### ABOUT THIS EXERCISE
Only one stretch of the records below should be repeated. It starts with the line containing "vdW-DF-cx results" and goes on through the line containing "0.727 states/eV per atom", exactly as written.

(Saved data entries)
Calculated properties

## TiNbO4 in #65
LDA (VWN) results
calculated band gap: 0.0 eV

## PtAuNi2Si2 in P3m1
PET-OMat-S (machine-learned potential) results
remark: without LO-TO splitting
highest zone-center phonon frequency: 373 cm-1

## rhombohedral BaTiO3, -3% uniaxial strain along [0001]
PBE0 results
calculated smallest direct gap: 4.474 eV
lab value: unstrained BaTiO3 (tetragonal, P4mm): smallest direct gap = 3.13 eV (single crystal, 298 K, from k^2 extrapolation, optical absorption edge)

## Sr2GaSbO6 in #127
vdW-DF-cx results
remark: doubtful: it includes the strain energy of another functional's geometry
formation energy: -2.4 eV/atom

## LiSi2 in #164
DFT (PBEsol) results
remark: doubtful
lattice constant c: 4.326 Å

## Mg2VFeO5 in #5
DFT (r2SCAN) results
net magnetic moment: 0.2 μB/atom

## SnCdSeTe in #160
rVV10 results
volume: 29 Å³/atom

## In2PAs in P3m1
GFN1-xTB (tight binding) results
volume: 27 Å³/atom

## BaAl2HfO6 in #123, at 5 GPa
DFT (PBE) results
remark: doubtful
hole mass (harmonic mean over directions): 2.180 m_e

## In6Se5S, freestanding sheet, -2% uniaxial strain along a shortest lattice vector
DFT (PBEsol) results
remark: doubtful
hole mass (harmonic mean over directions): 2.294 m_e

## ordered Mg0.25Zn0.75O in #1, Cm order with 42% unlike pairs
rigid-ion Morse (force field) results
energy relative to the Pm order: 0.291 meV/atom

## SnSi6C7 in #160
DFT (PBEsol) results
formation energy: 0.0 eV/atom

## RhPb2 in #140
MACE-MPA-0 (machine-learned potential) results
volume: 23 Å³/atom
lab value: volume = 21.64 Å³/atom (diffraction)

## HfTe2, freestanding sheet
DFT (LDA) results
lattice constant a: 3.843 Å
mean distance to the nearest neighbour: 2.841 Å
height between the outermost atoms: 3.549 Å

## Mn4GaAlB4 in #12
DFT (PBEsol) results
net magnetic moment: 0.2 μB/atom

## GaAs in #225, on the lattice of InAs
DFT (PBE) results
density of states within about 0.2 eV of the Fermi level: 0.727 states/eV per atom
mean Fermi velocity: 8.185 10⁵ m/s

## Sc5AlN6 in C2/m
DFT (PBE) results
remark: doubtful: the gap is so narrow that the bands may be inverted
mean electron effective mass: 0.25 m_e

## SrMg3 in #194, +1.5% biaxial strain in the (0001) plane
DFT (PBEsol) results
volume: 30 Å³/atom

## ordered SnS0.8Se0.2 in #71
PET-MAD-S 1.6 (machine-learned potential) results
volume: 25 Å³/atom

## Cs2LiBiBr6 in #225, -0.5% uniaxial strain along [111]
PBE+D3 results
volume: 35 Å³/atom

## Mg4SnN4 in #215
DFT (PBE) results
shear modulus (Hill average): 56.65 GPa
Young's modulus (Hill average): 142.8 GPa
elastic constant C11: 206.1 GPa
elastic constant C12: 46.05 GPa
elastic constant C44: 44.83 GPa

## WO3 in P4/nmm, -3% biaxial strain in the (001) plane
DFT (PBEsol) results
volume: 14 Å³/atom
lab value: unstrained WO3 (P4/nmm): volume = 13.83 Å³/atom (diffraction)

## H2MnFeO4 in #26
DFT (PBEsol) results
density of states within about 0.4 eV of the Fermi level: 0.401 states/eV per atom
spin polarisation near the Fermi level: -51.08 %
largest spin moment on one atom: 3.479 μB

## ordered WSe0.5Te1.5 in #156, at 4.5 GPa
PBE+D3(BJ) results
lattice constant a: 3.383 Å
lattice constant c: 13.04 Å
density: 10.66 g/cm³
mean distance to the nearest neighbour: 2.644 Å
shortest distance from W to its first shell of neighbours: 2.537 Å
longest distance from W to its first shell of neighbours: 2.705 Å

## Ru2P in #62, +1% biaxial strain in the (001) plane
DFT (PBE) results
calculated band gap: 0.0 eV

## Ru3Ir2Co in C2/m, +1% biaxial strain in the (100) plane
DFT (PBEsol) results
calculated band gap: 0.0 eV

## Ru2Ni in #129
DFT (r2SCAN) results
density of states within about 0.2 eV of the Fermi level: 1.217 states/eV per atom

## Ti3Ta5C4 in #156, -1% uniaxial strain along [0001]
DFT (PBE) results
energy relative to the unstrained cell: 1.479 meV/atom
uniaxial stress, positive in tension: -3.687 GPa

## LiInPCl in R3m, at 2 GPa
PBE+D3(BJ) results
lowest optical phonon at the zone centre (negative if imaginary): 34.52 cm⁻¹

## thortveitite-type Zn2V2O7, at 6 GPa
DFT (PBE) results
mean electron effective mass: 1.36 m_e

## K2RbBiCl6 in #225, at 3 GPa
hybrid DFT (HSE06) results
calculated smallest direct gap: 4.887 eV

## InGa5As2N8 in #111
DFT (PBEsol) results
density: 5.882 g/cm³
mean distance to the nearest neighbour: 1.996 Å
lattice constant a: 4.650 Å
lattice constant c: 9.469 Å
mean distance from the As site to its 4 nearest neighbours: 2.115 Å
Simulation summary

formula & space group & system & functional & remark & result \\
\hline
the aqueous conversion of [SbF3(H2O)2] (roughly square pyramidal, singlet) to [SbF3(H2O)] (seesaw, singlet) & - & balanced by liquid water & r2SCAN-D4/SMD//B3LYP-D4 with no outer waters & not checked against measurements & standard Gibbs energy difference (products − reactants) at 25 °C -4.6 kJ mol⁻¹ \\
gas-phase electron-impact dissociative ionization MgF + e⁻ → F⁺ + Mg + 2e⁻ & - & - & PBE0-D3(BJ)//ωB97X-D3(BJ) & not checked against measurements & thermochemical threshold at 0 K 21.85 eV \\
surface step Si₂H₆* + Br* ⟶ SiH₃SiH₂* + HBr* on tetragonal MoSi₂(112) terminated by Si & - & - & rev-vdW-DF2 & this method missed its lab check; a lower path, on which other bonds change too, may exist & activation energy relative to the separately adsorbed reactants 1.24 eV \\
formation of the GeBr₃⁺/F⁻ ion pair in electron collisions with free GeFBr₃ molecules & - & - & ωB97M-V//ωB97X-D3(BJ) & not checked against measurements & thermochemical threshold at 0 K 9.72 eV \\
gallium nitride & No. 186 & wurtzite, equibiaxial tensile strain in the (11-20) plane, out-of-plane stress relaxed & RPBE & - & mean in-plane true stress σ∥ (biaxial ε = 12%) 26.3 GPa \\
SiN(C(CH₃)(NCH₃))(CH₃) on a (111)-oriented Cu surface & - & - & rev-vdW-DF2 & - & Bader charge on the adsorbate (net) 0.25 e; adsorbate-induced work function change, one adsorbate per 0.9 nm² -1.86 eV; top harmonic vibrational frequency of the adsorbed species 3078 cm^-1 \\
amorphous SiO₂ with one OH group per six Si atoms (Si₃₆O₇₅H₆ model) & - & reaction Si-OH + HCl → Si-Cl + H2O of one molecule with one Si-OH bond, single site chosen for a low-energy product: bond length 1.62 Å, Si under attack bound to 4 O, departing O bound to 1 H and 1 Si with a bond angle of 124° & rev-vdW-DF2 on r2SCAN+rVV10 geometries & barely checked against measurements; the glass is a bond-switching model; probably about 0.2 eV too low, to judge by coupled cluster on molecules & saddle-point energy (isolated molecule + pristine glass taken as zero) 0.84 eV; transition-state energy above the molecule's lowest state beside the bond 0.99 eV \\
polar Pca2₁ Hf₀.₅Zr₀.₅O₂ containing La on 6.25% of cation sites together with compensating O-site vacancies on 1.56% of O sites & - & Hf₁₅Zr₁₅La₂O₆₃ SQS (one configuration), (001) film, in-plane strain 0% biaxial, single domain, long axis labelled 1, polarization axis labelled 3 with its sense taken from the fluorite parent & PBEsol & not checked against measurements & piezoelectric charge constant d33,f of a clamped film, perpendicular to the film plane -4.26 pm/V \\
Ti & P63/mmc & interstitial H, another low site, H next to 4 Ti, 1.76 Å from the nearest ideal Ti site & r2SCAN+rVV10 on rescaled r2SCAN geometries & not checked against measurements & energy above the r2SCAN ground-state configuration (H coordinated by 6 Ti, ZPE not included) 0.10 eV \\
zinc-blende silicon carbide & - & O–P defect pair (OC–PSi), ground-state configuration in each charge state & HSE06 & the pair may not be bound; not checked against measurements & formation energy change ΔE_form at the VBM for defect charge +3 and a -1.5% hydrostatic change in cell volume -36 meV; formation energy change ΔE_form at the VBM for defect charge +3 and a +1.5% hydrostatic change in cell volume 31 meV; strain-induced change in formation energy of the defect in charge state +3 with the Fermi level at the valence band maximum, most favourable orientation, (001) biaxial strain of -2% 172 meV; strain-induced change in formation energy of the defect in charge state +3 with the Fermi level at the valence band maximum, most favourable orientation, (001) biaxial strain of +2% 481 meV; change in defect formation energy at -1% strain under uniaxial stress along [110] for charge state +3, most favorable orientation, Fermi level at the VBM 148 meV; change in defect formation energy at +1% strain under uniaxial stress along [110] for charge state +3, most favorable orientation, Fermi level at the VBM 87 meV \\
CaAuAl & No. 62 & DFT-r2SCAN optimised structure, b0 < a0 < c0 & HSE06 & - & ballistic-limit conductance per cross-sectional area, current crossing the (111) plane 0.389 ×10¹⁵ S/m² \\
the reaction CHNC* → CNC* + H* on Co(0001) & - & - & harmonic transition-state theory on r2SCAN+rVV10//rev-vdW-DF2 & the same calculation in rev-vdW-DF2 missed its lab check on barriers & decadic logarithm of the forward rate coefficient in s⁻¹ at 200 °C 4.9; decadic logarithm of the forward rate coefficient in s⁻¹ at 300 °C 6.3; decadic logarithm of the forward rate coefficient in s⁻¹ at 400 °C 7.3; log10(k_rev/s⁻¹) at 300 °C, per site at unit coverages 7.3 \\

Computed values

According to MACE-MPA-0 (machine-learned potential), the Mg-Tl-In-Ga compound Mg₆TlIn₃Ga₆ in C2 has a volume of 22 Å³ per atom. According to HSE06, the (100) surface of CdSe in Pmmn (8.6 Å film) has an ionization potential of 6.3 eV. In the lab, CdSe (wurtzite, P63mc) shows an ionisation energy of 6.5 eV. At the HSE06 level, Y2FeAl6 in Fm-3m (remark: doubtful) shows a formation energy of -0.4 eV per atom. At the r2SCAN+D3(BJ) level, neutral v_S (site 8 of 9) in ordered Hf₀.₆Zr₀.₄S₁.₈Se₀.₂ in P3m1 (45-atom cell) shows a mean outward shift of the defect site's first shell of neighbours of 0.304 Å and a largest shift of a host atom of 0.321 Å. According to PBEsol, HfZrRu2Co8 in P-4m2 has a volume of 12 Å³ per atom. At the r2SCAN+rVV10+SOC level, Te_Se (site 2 of 4) in titanium hafnium tantalum selenide TiHf₂TaSe₈ in P2/m (1 in 16) (remark: doubtful: it includes the strain energy of another functional's geometry) shows a substitution energy of 0.7 eV. According to MS1, the (110) facet of Mo-Cu compound MoCu in P4/mmm (3.6 Å film) has a work function of 4.3 eV. According to PBEsol, the Sc-Ir-Co-In compound ScIrCoIn in F4̄3m has a calculated band gap of 0.0 eV. According to HSE06, the (010) facet of Mg-La-Pt-Pd compound Mg₄La₂PtPd in Amm2 (10.7 Å film) has a work function of 3.2 eV. According to rev-vdW-DF2, the (11-20) surface of BaPdAgZn in R3m (4.5 Å film) (remark: doubtful: it includes the strain energy of another functional's geometry) has a surface energy of 0.8 J/m². According to SevenNet-0 (machine-learned potential), F_O (site 3 of 3) in NaPb₂O₆I in P2₁/c (1 in 24) has a substitution energy of -1.4 eV. According to PBEsol, the (110) facet of V-Co compound V₄Co₅ in I4/mmm (10.7 Å film) has a surface energy of 3.2 J/m². At the PBEsol level, ZrVGe in I4/mmm shows a density of states within about 0.4 eV of the Fermi level of 0.614 states/eV per atom. At the r2SCAN level, the (100) facet of Rh-Ag-Zn compound RhAg₂Zn₅ in I4/mmm (5.9 Å film) shows a surface energy of 1.3 J/m². At the rVV10 level, Ge_Se in 1T-vanadium(IV) selenide (1 in 18) shows a substitution energy of 1.5 eV. At the r2SCAN+D3(BJ) level, the (010) facet of rubidium potassium selenide RbKSe₅ in Cm (8.4 Å film) shows an electron affinity of 3.0 eV. According to HSE12s, the (100) facet of cesium tantalum oxide Cs₃TaO₄ in I4̄2m (12.2 Å film) has a calculated smallest direct gap of 4.248 eV. According to r2SCAN+D3(BJ), PdInF6 in C2/m has a lattice constant a of 5.271 Å, a lattice constant b of 8.173 Å, a lattice constant c of 5.209 Å, a density of 5.122 g/cm³, a mean distance to the nearest neighbour of 1.992 Å and a mean distance from Pd to its 6 nearest neighbours of 2.025 Å. At the PBEsol level, a nanosheet of ordered BiSbTe₀.₅Se₂.₅ shows an electron affinity of 5.0 eV. According to PET-OMat-S (machine-learned potential), Hg substituting for Zn (next to 3 S and 1 Te) in Zn4SSeTe2 in R3m (1 in 16) has a substitution energy of 0.8 eV. According to r2SCAN, the (001) facet of LaCoO₃ (lanthanum cobaltate) in Pnma (5.4 Å film) has a mean distance to the nearest neighbour of 1.942 Å, a distance between the film's outermost nuclei of 4.696 Å and a shortest distance between two atoms of 1.820 Å. At the HSE06 level, ordered GeMgSeS₀.₅Te₀.₅ in Cm shows an onset of strong absorption (10 per μm) of 2.200 eV, a reflectance at 589 nm of 40.38 %, a refractive index at 589 nm of 4.473, an extinction coefficient at 589 nm of 0.235, a refractive index at 193 nm of 1.759 and an extinction coefficient at 193 nm of 2.085. At the LC-ωPBE level, Ni substituting for Mg in rock-salt MgSe in Fm-3m (1 in 27) shows a calculated widest gap near the Fermi level of 7.078 eV, a calculated gap between filled and empty levels of 7.078 eV, a net spin moment of the cell of 2 μB and a largest spin moment on one atom of 1.519 μB. In the lab, undoped MgSe (zinc blende, F-43m) shows a band gap of 4.05 eV (300 K). At the HSE06 level, the (0001) facet of Ag-Cu compound Ag₈Cu in R3̄ (6.9 Å film) (remark: doubtful) shows a density of states within about 0.2 eV of the Fermi level of 0.236 states/eV per atom.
DFT results

Compound, Space group, System, Functional, Remark, Result, experimental value
Li4HF3, Pm-3m, -, DFT (LDA), -, C44 59.08 GPa; isotropic Poisson ratio (VRH) 0.201; longitudinal wave speed cL in a polycrystal 8.075 km/s; shear sound speed (polycrystalline) 4.941 km/s; θD from the mean sound velocity 822.2 K, -
VSeTe, P3m1, -, PBEsol+DMFT, -, largest long-lived d-shell local moment in the paramagnetic state 0.969 μB; largest instantaneous d-electron local moment 2.080 μB; effective mass enhancement 1.963, -
Ba3Zn2O5, Immm, -, DFT-PBEsol, doubtful: the gap is so narrow that the bands may be inverted, electron effective mass m* 0.38 m_0, -
V3Fe4, I4/mmm, +2% biaxial strain in the (001) plane, DFT-PBEsol, doubtful, V/N 12 Å³/atom, -
C10H4F2O2S, Pnma, -, DD-PBE0, -, calculated electronic band gap 6.1 eV, -
HfVSeTe3, Pm, on the lattice of HfNbSeTe3, DFT-PBEsol, -, magnetization M 0.2 Bohr magnetons per atom, -
Ba3Sr3Ir3Al2Ga, Cm, +1.6% uniaxial strain along [010], r2SCAN+D3(BJ)-ATM+SOC, -, average DOS within approximately ±0.4 eV of the Fermi level 0.766 states/eV per atom, -
Cd3MgS3Se, P4/mmm, -, DFT-PBEsol, -, spectral reflectance at 589 nm 29.60 %; optical constant n at 589 nm 3.380; imaginary refractive index (589 nm) 0.148; optical constant n at 193 nm 1.619; imaginary refractive index (193 nm) 1.954, -
Sb2Se2Te, R-3m, +1% uniaxial strain along [0001], r2SCAN+D3(BJ), -, ΔE vs. the undeformed cell 0.260 meV atom⁻¹; longitudinal stress in uniaxial tension (+) or compression (−) 0.302 GPa, -
AlB2-type tantalum diboride, P6/mmm, -, DFT-PBEsol, -, density ρ 12.39 g cm⁻³; average nearest-neighbor distance 1.997 angstrom; a-axis lattice constant 3.087 angstrom; cell length c 3.290 angstrom; average Ta-site bond length (12 nearest neighbors) 2.425 angstrom, "density = 12.58 g/cm³, a = 3.098, c = 3.241 Å (AlB2 type)"
Co7Pd, Imm2, -, DFT-r2SCAN, -, magnetization M 1.6 Bohr magnetons per atom, -
ordered Cd0.25Hg0.25Zn0.5S, Pm, -, evGW@r2SCAN, -, calculated direct band gap 2.303 eV, -
ZrNiAgSi2, I-4m2, -, TM, -, formation energy from the elements -0.5 eV per atom, -
Na2Nb2Se3S, P3m1, -, DFT-PBEsol, -, V/N 19 Å³/atom, -
Ru3Cu2Al5, P2/m, -, DFT-PBEsol, -, formation energy from the elements -0.6 eV per atom, -
Hf4WIn3, P4/mmm, -, DFT-PBEsol, -, calculated electronic band gap 0.0 eV, -
orthorhombic tungstia, Pbcn, -1% biaxial strain in the (001) plane, r2SCAN+rVV10+SOC, -, calculated electronic band gap 2.0 eV, WO3 (P21/c): band gap = 2.8 eV (n-type)
C4H4Cl2, P-1, at 3 GPa, rVV10, -, V/N 11 Å³/atom, -
LiIn7, Fm-3m, -, DFT-r2SCAN, -, calculated electronic band gap 0.0 eV, -
15R-SiC, R3m, "+1.6% uniaxial strain along [1-100], other dimensions held", DFT-HSE06, -, calculated direct band gap 4.243 eV, "unstrained SiC (cubic, F-43m): smallest direct gap = 6.0 eV (300 K)"
PuIn2, Cmmm, -, DFT-HSE06, not the ground state, average DOS within approximately ±0.4 eV of the Fermi level 0.417 states/eV per atom; largest single-site spin moment (m_max) 5.003 μB, -
Sc4CoCu3, P4/mmm, -, DFT-HSE06, -, shear sound speed (polycrystalline) 2.956 km/s; θD from the mean sound velocity 379.8 K, -
AlSCl, R3m, -0.8% uniaxial strain along [11-20], HSE06+BSE, -, binding energy of the first direct exciton 0.586 eV; spectral position of the lowest-energy bright exciton 4.578 eV; onset energy of strong light absorption (abs. coeff. 10/μm) 4.504 eV; spectral reflectance at 589 nm 12.68 %; optical constant n at 589 nm 2.106, -
AuAg, P21/m, -, DFT-HSE06, -, V/N 18 Å³/atom, -
InGa5P2Sb4, P3m1, -1.5% biaxial strain in the (0001) plane, DFT-PBEsol, -, ΔE vs. the undeformed cell 5.025 meV atom⁻¹; half-trace of the in-plane stress tensor (compression negative) -1.968 GPa, -
NbSe2Cl2, -, "sheet, -1% uniaxial strain in its plane, at right angles to a shortest lattice vector", DFT (LDA), -, electron effective mass m* 1.22 m_0, -
β-cristobalite silicon(IV) oxide, I-42d, -2.4% biaxial strain in the (100) plane, non-SCC DFTB (tight binding), -, ΔE vs. the undeformed cell 5.881 meV atom⁻¹; half-trace of the in-plane stress tensor (compression negative) -2.854 GPa, -
tetragonal barium metatitanate, -, +1.2% uniaxial strain along [110], GW (G0W0@PBE), -, calculated direct band gap 3.522 eV, "unstrained BaTiO3 (tetragonal, P4mm): smallest direct gap = 3.13 eV (single crystal, 298 K, from k^2 extrapolation, optical absorption edge)"
Rh3Ni, P63/mmc, -, DFT-r2SCAN, doubtful: it includes the strain energy of another functional's geometry, formation energy from the elements 0.0 eV per atom, -
Ga2Al4AsSb5, P3m1, -, DFT-HSE06, -, electron effective mass m* 0.11 m_0, -
Ag2CdHfSSe3, Amm2, -, DFT-r2SCAN, -, formation energy from the elements -0.7 eV per atom, -
Y2Co5P2, P4/mmm, +1.5% biaxial strain in the (001) plane, DFT-PBEsol, -, a-axis lattice constant 3.893 angstrom; cell length c 8.165 angstrom; density ρ 7.171 g cm⁻³; average nearest-neighbor distance 2.358 angstrom; shortest P nearest-neighbour distance 2.144 angstrom; longest P–X distance (X = first-shell neighbor) 2.144 angstrom, -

### OUTPUT OF THE TASK
vdW-DF-cx results
remark: doubtful: it includes the strain energy of another functional's geometry
formation energy: -2.4 eV/atom

## LiSi2 in #164
DFT (PBEsol) results
remark: doubtful
lattice constant c: 4.326 Å

## Mg2VFeO5 in #5
DFT (r2SCAN) results
net magnetic moment: 0.2 μB/atom

## SnCdSeTe in #160
rVV10 results
volume: 29 Å³/atom

## In2PAs in P3m1
GFN1-xTB (tight binding) results
volume: 27 Å³/atom

## BaAl2HfO6 in #123, at 5 GPa
DFT (PBE) results
remark: doubtful
hole mass (harmonic mean over directions): 2.180 m_e

## In6Se5S, freestanding sheet, -2% uniaxial strain along a shortest lattice vector
DFT (PBEsol) results
remark: doubtful
hole mass (harmonic mean over directions): 2.294 m_e

## ordered Mg0.25Zn0.75O in #1, Cm order with 42% unlike pairs
rigid-ion Morse (force field) results
energy relative to the Pm order: 0.291 meV/atom

## SnSi6C7 in #160
DFT (PBEsol) results
formation energy: 0.0 eV/atom

## RhPb2 in #140
MACE-MPA-0 (machine-learned potential) results
volume: 23 Å³/atom
lab value: volume = 21.64 Å³/atom (diffraction)

## HfTe2, freestanding sheet
DFT (LDA) results
lattice constant a: 3.843 Å
mean distance to the nearest neighbour: 2.841 Å
height between the outermost atoms: 3.549 Å

## Mn4GaAlB4 in #12
DFT (PBEsol) results
net magnetic moment: 0.2 μB/atom

## GaAs in #225, on the lattice of InAs
DFT (PBE) results
density of states within about 0.2 eV of the Fermi level: 0.727 states/eV per atom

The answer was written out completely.